Don’t play the blame game

The nonrenewal of the National Science Foundation grant to the Kansas University Center for Environmentally Beneficial Catalysis is a disappointment, but it is not a catastrophe. The scientists and engineers whose work attracted the grant in the first place remain at KU. The research they have done and continue to do remains outstanding. Industrial partners – more than a dozen – have affiliated themselves with the center. New faculty and graduate students have come to KU to work at the center. Those are all signs of success.

Why did the NSF pull the funding? Without inside information, I will hazard only the following observation: Anyone who has worked with government agencies knows that scientific merit alone doesn’t dictate funding decisions. Politics are always an issue, albeit often unmentioned. Budgetary constraints – remember that the war in Iraq already has cost U.S. taxpayers more than $300 billion – play a role.

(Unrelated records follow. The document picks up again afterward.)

| formula | space group | system | functional | remark | result | experimental value |
|---|---|---|---|---|---|---|
| Ta5W | C2/m | (11-2) surface | r2SCAN+rVV10 | - | work function 4.94 eV | - |
| AgCd₂F₆Na | Pmc2₁ | - | r2SCAN+rVV10 | - | mean atomic volume 14.0 A^3/atom | - |
| B₂O₉S₂ | C2 | - | at 0 K, r2SCAN+rVV10 | - | largest component of the clamped Pockels tensor 0.90 pm/V; highest clamped EO figure of merit n³r 3.6 pm/V; n³r^S/ε in the optimum orientation (ε ∥ applied field) 0.83 pm/V | - |
| AlHf₄Si | I422 | - | r2SCAN+rVV10 | - | shear modulus G 89 GPa; elastic modulus (E) 218 GPa | - |
| Bi8Te3 | R-3m | - | rev-vdW-DF2 | - | mean atomic volume 35.3 A^3/atom | - |
| AgAlHg₂Te₄ | I4̄2m | - | Boltzmann equation in r2SCAN | - | fraction of the phonon thermal conductivity carried by interband tunneling at room temperature (r2SCAN BTE) 12.75 %; anisotropy factor κ_lat(max)/κ_lat(min) at room temperature from the BTE with the r2SCAN meta-GGA 1.13; minimum principal component of κ_ph(300 K) from the BTE at the r²SCAN level 0.63 W/m-K; mean ratio of phonon line width to phonon frequency at room temperature (DFT-BTE, r2SCAN) 7.18 %; average lattice thermal conductivity at room temperature from the Boltzmann transport equation with r2SCAN 0.68 W/m-K; mean phonon thermal conductivity κ_ph at room temperature and 20 nm grain size calculated with the r2SCAN functional 0.323 W/m-K | - |
| InGeS3 | P-31m | - | r2SCAN+rVV10 | - | crystallographic density D_x 4.19 g/cm3; decomposition energy (negative if stable) 6 meV/atom; E_coh 3.76 eV per atom | - |
| Ga₃S₄ | Fd3̄m | - | r²SCAN | - | shear modulus G 26 GPa; elastic modulus (E) 71 GPa | - |
| Mn7(PO4)6 | P-1 | temperature: 300 | Boltzmann equation in PET-OMat, on a structure that the potential relaxed and DFT didn't | without scattering by spins | κ_ph,b (300 K, MLIP + BTE) 0.98 W/m-K; κ_L,c(300 K) from MLIP + phonon BTE 0.89 W/m-K | - |
| Mo₂Ni₃O₁₁Te | C2/m | - | r2SCAN+U | - | largest local moment 1.70 Bohr magnetons; magnetization 0.00 T; magnetic energy difference ΔE = E_other − E_FM (lowest-energy other order) -2 meV per magnetic atom | - |
| GaSiTe | R-3m | - | HSE06, intrinsic part, bands filled at 300 K | - | σ_SH (HSE06) 3 ħ/e S/cm; unconventional spin Hall conductivity (HSE06, spin polarisation along the spin flow) 1 ħ/e S/cm | - |
| SeTe₃Zn₄ | R3m | - | HSE06 | - | E_f -0.66 eV per atom | - |
| O₅TeZn₂ | P2₁ | - | r²SCAN | - | crystallographic density D_x 6.12 g/cm3; decomposition energy (negative if stable) 71 meV/atom; E_coh 3.75 eV per atom | - |
| Ag₂S₄SiZn | Pc | - | HSE06 | - | total magnetic moment per atom 0.00 μB/atom | - |
| Ba3Co(CN)3 | P63/m | - | r²SCAN | - | E_f -0.73 eV per atom | - |
| Ge₂I₆Pb | P3̄1m | - | HSE06+D3 | - | E_f -0.43 eV per atom | - |
| Ag2GeS3 | Cmc21 | element: Ag | r2SCAN, harmonic | - | square root of the one-axis MSD of silver atoms at 298 K calculated with the r²SCAN functional 0.208 angstrom | - |
| LaRh₆Si₄ | P6̄m2 | - | phonons alone in PBEsol, at 300 K | - | electron mean free path at room temperature 10.3 nm | - |
| As₂HgO₈Ti | C2/m | - | r²SCAN | - | incompressibility 49 GPa | - |
| α-NbO₂ | I4₁/a | - | G₀W₀@r2SCAN (with r2SCAN's spin-orbit coupling added) | - | calculated lowest direct G₀W₀ quasiparticle gap including SOC 1.39 eV; lowest direct bandgap relative to the fundamental bandgap (one-shot GW with spin-orbit interaction) 0.14 eV | - |
| CNNaS | Pnma | - | r²SCAN | - | crystallographic density D_x 1.79 g/cm3; decomposition energy (negative if stable) 60 meV/atom; E_coh 4.56 eV per atom | density = 1.73 g/cm³ |
| Ga₂O₄Ra | P6₃ | (101̄1) surface plane | r²SCAN | may be polar | surface energy σ 1.32 J/m^2 | - |
| AlSiTe | R3̄m | - | r²SCAN | - | total magnetic moment per atom 0.00 μB/atom | - |
| Hf₃N₄U | R3̄m | - | r2SCAN, for the best-conducting or the mean polarisation | above a zero of ε1 at 3.35 eV that is too damped to count | lowest plasmon excitation energy (polarization-averaged or polarized along the best-conducting direction) 17.02 eV | - |
| MnP-type NiSi | Pnma | (011) surface plane, no spin | PBEsol | - | work function 4.74 eV | NiSi (Pnma): work function = 4.82 eV |
| Ge₃Y₂ | Immm | - | r²SCAN | - | E_f -0.80 eV per atom | - |
| As₈Ga₇In | F4̄3m | - | perturbation theory (r2SCAN) | - | electronic contribution to the dielectric constant as entered in AMSET 12.0 | - |
| Ac₂Ga₂Te | R3̄m | (101̄1) surface plane | r2SCAN+D4 | - | work function 2.53 eV | - |
| Hf2CoIn | C2/m | - | r²SCAN | - | mean atomic volume 19.2 A^3/atom | - |
| CuInSeS | I212121 | - | HSE06 | - | lattice thermal conductivity along the a axis at room temperature from the Boltzmann transport equation with HSE06 5.77 W/m-K; lattice thermal conductivity κ_b at room temperature from HSE06 BTE calculations 5.46 W/m-K; c-axis lattice thermal conductivity at room temperature from the Boltzmann transport equation with HSE06 5.54 W/m-K; cutoff MFP giving half of the total lattice thermal conductivity at room temperature by the BTE with the HSE06 hybrid functional 191.5 nm; κ_L,avg (300 K, isotopically pure, BTE, HSE06) 5.61 W/m-K; 4ph share of the total scattering rate of heat-carrying phonons at room temperature (HSE06 phonon BTE) 17.5 % | - |
| B₂NbTi | Amm2 | - | r2SCAN, from the Fermi surface | - | average plasma frequency 4.76 eV | - |
| Th2Sb3Se | P4mm | - | r²SCAN | - | incompressibility 81 GPa | - |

Centers like the CEBC also must contend with walking the fine line between academic culture and industrial culture, not always the clearest or easiest line to follow. But whatever caused the nonrenewal, we can be sure that those faculty and administrators involved are attempting to understand what happened, improve those activities that need improvement and move on into the future. That’s all that any reasonable person should ask for at this point.

But there is another issue that has arisen in the past few weeks about CEBC. That is the way in which the local community – including the media – have handled the news of the nonrenewal. Many in the community and the media seem to want to play the “blame game.” When members of the university have rightly refused to do this, the media, especially, have become annoyed.

I commend the provost, only just arrived, for refusing to point fingers and find a scapegoat. The chancellor said – again rightly in my opinion – that in science not every project succeeds. In fact, no one yet knows whether CEBC will be a success; it’s far too early to know. How many businesses can proclaim success in only three years? Not many. After three years in business, even Microsoft was still far from successful.

Unfortunately, the NSF was unwilling to wait a bit longer to see whether CEBC would succeed. But whatever the NSF does, don’t we, who are part of this community who benefit from the work of faculty and administrators at KU, have some obligation to support those who take risks? It was a risk for the university and for the faculty and administrators to commit to the CEBC. They haven’t given up yet.

Quite the contrary, the director, Bala Subramaniam, the faculty and the administrators who work with CEBC are as committed as ever to making the center succeed. I would hope that all those in the community, including members of the media, who celebrated the establishment of the CEBC and the economic and educational benefits it promises to produce, instead of immediately looking for someone to attack for the setback that has occurred, would ask how we all can help to make this center succeed.

And as for administrators choosing not to further the search for a scapegoat, I say, every faculty member and administrator at the university ought to say thank you. I don’t want to work for a boss who won’t support me when things do not go just as we hoped. That’s precisely the time when one needs support.

No one of us, not even reporters and columnists, can be sure that the next professional setback won’t be our own. So, folks, let’s stop trying to find somebody to blame and criticizing a lot of hardworking folks. Instead, let’s act the way friends and neighbors ought to: Let’s tell them we’re here to help.